The Supreme Court in the case of CIT Vs Piara Singh , 124 ITR 140] = [TS-6389-ITAT-2012(Delhi)-O] has held that business income arising from unlawful business will also be subject to tax and allowed the deduction for the expenses from such income .
In CIT v. S. C. Kothari [1971] 82 ITR 794] = [TS-5134-SC-1971-O], Supreme Court held that for the purpose of s. 10(1) of the Indian I.T. Act, 1922, a loss incurred in carrying on an illegal business must be deducted before the true figure of profits brought to tax can be computed. Grover J., speaking for the court, observed (p. 802);
"If the business is illegal, neither the profits earned nor the losses incurred would be enforceable in law. But, that does not take the profits out of the taxing statute. Similarly, the taint of illegality of the business cannot detract from the losses being taken into account for computation of the amount which can be subjected to tax as ' profits ' under section 10(1) of the Act of 1922. The tax collector cannot be heard to say that he will bring the gross receipts to tax. He can only tax profits of a trade or business. That cannot be done without deducting the losses and the legitimate expenses of the business."
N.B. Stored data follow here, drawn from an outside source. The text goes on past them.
Simulation summary

Compound	Symmetry	Case	Functional	Remark	Result	observed
silicon carbide (010)	Aem2	slab: large	the study of adsorption in HSE06+D4 (starting from r2SCAN's structures)	-	H* adsorption energy ΔE<sub>ads</sub> (hybrid DFT, HSE06+D4) -0.74 eV	-
SnHf<sub>2</sub>	P6<sub>3</sub>/mmc	-	r2SCAN, harmonic	-	lowest zone-centre optical mode frequency calculated with r2SCAN (negative if imaginary) 59 cm-1; highest optical phonon frequency at the Gamma point calculated with r2SCAN without LO/TO splitting 182 cm-1; lowest r2SCAN phonon frequency at zone-boundary points q = G/2 (negative if imaginary) 52 cm-1; r2SCAN most negative phonon frequency (0 if no imaginary modes) 0 cm-1; highest r2SCAN phonon frequency 185 cm-1; centre of gravity of the r²SCAN vibrational density of states 121 cm-1	-
SnZnCu<sub>2</sub>SeS<sub>3</sub>	P1	-	an optimally tuned hybrid (PBE-based)	-	tuned short-range Hartree–Fock exchange fraction 26.4 %; spatial spread of the Wannier orbital on which the hybrid functional is tuned 0.72 Å²	-
BiY<sub>13</sub>BaK<sub>12</sub>S<sub>25</sub>	P1	-	r2SCAN	-	cell volume per atom 26.3 Å³ per atom	-
Be<sub>3</sub>BaO<sub>4</sub> (0001)	P-62c	-	r2SCAN	-	surface energy γ 0.76 J/m2	-
LiRbO	P4/nmm	-	optB86b-vdW	-	cell volume per atom 15.3 Å³ per atom	LiRbO (Pnma): volume = 17.11 Å³/atom (diffraction)
InNiTe<sub>4</sub>	P2/m	-	r2SCAN+rVV10	-	total magnetic moment per atom 0.00 Bohr magnetons per atom	-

The High Court of Calcutta in the case of CIT Vs Lalchatoorah Tea Co Ltd as reported in 200 ITR 391] = [TS-5527-HC-1989(Calcutta)-O], on the issue of taxability of the income arising from the illegal business has held as under -
It is now well-settled that, even if a business is illegal, it would still be a business within the meaning of the Income-tax Act; if any profits are derived from such business, the same are assessable and there cannot be any distinction between the losses and profits of the illegal business.
The Supreme Court in the case of Barriadas Daga Vs CIT (1958 ) 34 ITR 10] = [TS-5003-SC-1958-O] has explained that even though the income is from unlawful activities , it was be taxable and the expenses was also allowed .
Therefore following are the moot question –
1. Whether unlawful / unregulated income can be taxed – Yes it can be taxed and there is no bar as such . SC in above mentioned cases , not only affirmed the taxation of such income from unlawful sources , but also allowed deduction for expenses in carrying out such business .
2. Whether VDA income can be hit by section 68 – No , the income from VDA income is coming from the explained sources and is not an unexplained income . It’s a business income , but tax with a flat rate of 30% and with a limited deduction of cost of acquisition only .
3. Whether VDA income can be covered under the Head – “ Income from other sources . – Since the definition of Income under section 2(24) is an inclusive definition and it includes “ Profits and Gains“. Therefore it can also be covered under the Income from other sources under section 56(1). If it is covered under 56(1), then again 115BBH can be applied for the computation of tax liability .
4. Whether Cost of acquisition under 115BBH can be hit by section 37 Explanation 3, if the business is prohibited by law. – As per the discussion above , business of bitcoins may be unregulated today but certainly not prohibited by law. Considering, even if , the trading in VDA is prohibited by law , section 115BBH is special section and it allows the expenditure for the acquisition of the VDA and therefore it should not be hit by general section 37.